▶ [TEXT SEGMENT]
-=-=-
# Transitioning from MathProgBase

MathOptInterface is a replacement for MathProgBase.jl. However, it is not a direct replacement.

## Transitioning a solver interface

MathOptInterface is more extensive than MathProgBase which may make its implementation seem daunting at first. There are however numerous utilities in MathOptInterface that the simplify implementation process.

## Transitioning the high-level functions

MathOptInterface doesn't provide replacements for the high-level interfaces in MathProgBase. We recommend you use JuMP as a modeling interface instead.

Tip

If you haven't used JuMP before, start with the tutorial Getting started with JuMP

### linprog

Here is one way of transitioning from linprog:

using JuMP

function linprog(c, A, sense, b, l, u, solver)
-=-=-
▶ [TO DO]
According to the MathProgBase transition guide, which modeling interface is recommended in place of the high-level interfaces in MathProgBase?
-=-=-
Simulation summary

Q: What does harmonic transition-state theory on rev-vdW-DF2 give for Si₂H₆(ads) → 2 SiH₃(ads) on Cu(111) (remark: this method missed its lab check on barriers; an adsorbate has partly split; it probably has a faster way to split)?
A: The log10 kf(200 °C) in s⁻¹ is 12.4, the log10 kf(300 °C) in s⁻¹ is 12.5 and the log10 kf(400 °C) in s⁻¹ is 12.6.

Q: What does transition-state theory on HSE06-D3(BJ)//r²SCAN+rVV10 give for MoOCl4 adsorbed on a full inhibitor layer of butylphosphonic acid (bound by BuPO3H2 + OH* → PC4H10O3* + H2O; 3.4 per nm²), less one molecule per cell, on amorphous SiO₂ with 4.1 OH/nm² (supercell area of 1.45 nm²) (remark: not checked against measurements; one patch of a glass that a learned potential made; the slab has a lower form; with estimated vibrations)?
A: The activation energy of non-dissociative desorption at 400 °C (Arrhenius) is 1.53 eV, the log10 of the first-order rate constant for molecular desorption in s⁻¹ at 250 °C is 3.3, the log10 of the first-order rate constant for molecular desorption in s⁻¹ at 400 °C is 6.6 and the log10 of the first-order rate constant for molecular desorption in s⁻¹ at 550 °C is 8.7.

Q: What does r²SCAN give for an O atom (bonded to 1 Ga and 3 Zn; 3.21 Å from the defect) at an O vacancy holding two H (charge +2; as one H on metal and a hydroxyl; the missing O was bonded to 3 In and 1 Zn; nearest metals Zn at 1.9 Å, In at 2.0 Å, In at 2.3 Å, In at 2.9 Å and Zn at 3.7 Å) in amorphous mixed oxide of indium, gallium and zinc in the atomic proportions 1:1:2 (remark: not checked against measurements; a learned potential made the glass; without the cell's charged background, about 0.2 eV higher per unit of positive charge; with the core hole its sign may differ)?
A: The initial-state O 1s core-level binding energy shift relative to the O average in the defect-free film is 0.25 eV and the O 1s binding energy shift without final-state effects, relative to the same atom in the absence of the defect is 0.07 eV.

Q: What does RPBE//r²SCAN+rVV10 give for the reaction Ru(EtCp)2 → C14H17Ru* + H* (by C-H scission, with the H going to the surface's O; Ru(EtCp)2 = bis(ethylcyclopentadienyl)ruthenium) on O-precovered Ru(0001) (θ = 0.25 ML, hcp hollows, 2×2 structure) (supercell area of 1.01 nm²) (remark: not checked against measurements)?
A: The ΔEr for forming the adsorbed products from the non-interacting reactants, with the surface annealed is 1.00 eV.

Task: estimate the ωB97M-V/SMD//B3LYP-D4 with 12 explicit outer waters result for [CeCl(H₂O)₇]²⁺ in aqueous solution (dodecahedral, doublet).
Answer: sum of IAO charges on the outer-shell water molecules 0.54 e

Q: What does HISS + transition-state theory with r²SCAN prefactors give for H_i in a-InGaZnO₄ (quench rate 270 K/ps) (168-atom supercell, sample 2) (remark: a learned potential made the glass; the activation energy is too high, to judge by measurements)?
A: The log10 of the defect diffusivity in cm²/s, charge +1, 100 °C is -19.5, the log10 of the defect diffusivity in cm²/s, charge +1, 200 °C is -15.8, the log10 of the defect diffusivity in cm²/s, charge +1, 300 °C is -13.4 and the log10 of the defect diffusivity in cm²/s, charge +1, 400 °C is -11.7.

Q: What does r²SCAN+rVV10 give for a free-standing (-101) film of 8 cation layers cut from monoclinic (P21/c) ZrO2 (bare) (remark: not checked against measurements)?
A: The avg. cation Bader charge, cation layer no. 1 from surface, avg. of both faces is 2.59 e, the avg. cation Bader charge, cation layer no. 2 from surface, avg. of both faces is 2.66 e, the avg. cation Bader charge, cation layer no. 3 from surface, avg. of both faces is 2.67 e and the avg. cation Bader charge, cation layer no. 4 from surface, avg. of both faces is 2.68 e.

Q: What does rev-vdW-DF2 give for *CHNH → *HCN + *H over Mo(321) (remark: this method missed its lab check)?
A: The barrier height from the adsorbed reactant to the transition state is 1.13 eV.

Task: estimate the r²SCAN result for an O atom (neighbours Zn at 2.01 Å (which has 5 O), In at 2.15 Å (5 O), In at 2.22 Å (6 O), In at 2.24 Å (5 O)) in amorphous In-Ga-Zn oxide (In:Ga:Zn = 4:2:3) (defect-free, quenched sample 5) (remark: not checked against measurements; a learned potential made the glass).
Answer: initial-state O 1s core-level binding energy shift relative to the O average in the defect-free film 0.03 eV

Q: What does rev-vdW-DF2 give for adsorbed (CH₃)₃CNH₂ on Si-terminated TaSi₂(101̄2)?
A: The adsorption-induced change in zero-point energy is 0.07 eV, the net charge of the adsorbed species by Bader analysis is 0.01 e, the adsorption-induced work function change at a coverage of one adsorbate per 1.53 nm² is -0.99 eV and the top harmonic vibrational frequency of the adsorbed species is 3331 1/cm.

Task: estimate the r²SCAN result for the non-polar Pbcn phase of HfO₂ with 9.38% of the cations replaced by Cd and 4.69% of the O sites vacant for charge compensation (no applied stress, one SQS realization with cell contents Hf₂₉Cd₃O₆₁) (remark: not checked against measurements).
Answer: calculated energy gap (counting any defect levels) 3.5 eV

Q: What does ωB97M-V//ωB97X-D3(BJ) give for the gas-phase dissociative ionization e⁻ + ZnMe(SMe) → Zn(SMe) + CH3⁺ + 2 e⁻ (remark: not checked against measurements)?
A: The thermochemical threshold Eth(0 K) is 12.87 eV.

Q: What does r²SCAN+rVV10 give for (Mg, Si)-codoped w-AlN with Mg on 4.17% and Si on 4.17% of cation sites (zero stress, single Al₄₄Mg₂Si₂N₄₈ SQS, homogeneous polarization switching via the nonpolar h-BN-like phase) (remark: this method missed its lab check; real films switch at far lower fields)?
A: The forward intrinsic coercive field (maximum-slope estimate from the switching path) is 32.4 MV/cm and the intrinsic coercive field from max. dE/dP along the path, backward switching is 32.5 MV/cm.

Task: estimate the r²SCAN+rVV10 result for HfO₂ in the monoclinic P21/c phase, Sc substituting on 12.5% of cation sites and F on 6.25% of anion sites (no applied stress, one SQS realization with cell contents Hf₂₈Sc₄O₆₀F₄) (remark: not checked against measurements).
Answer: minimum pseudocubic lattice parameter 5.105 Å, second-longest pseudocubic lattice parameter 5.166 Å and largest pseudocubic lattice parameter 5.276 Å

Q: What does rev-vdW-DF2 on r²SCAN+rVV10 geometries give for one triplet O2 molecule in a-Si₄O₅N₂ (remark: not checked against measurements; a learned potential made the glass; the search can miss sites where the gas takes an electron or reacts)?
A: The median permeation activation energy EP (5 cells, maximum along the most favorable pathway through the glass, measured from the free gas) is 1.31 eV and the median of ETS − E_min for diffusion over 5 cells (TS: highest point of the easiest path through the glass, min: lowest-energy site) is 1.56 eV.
-=-=-
▶ [RESPONSE AREA]
JuMP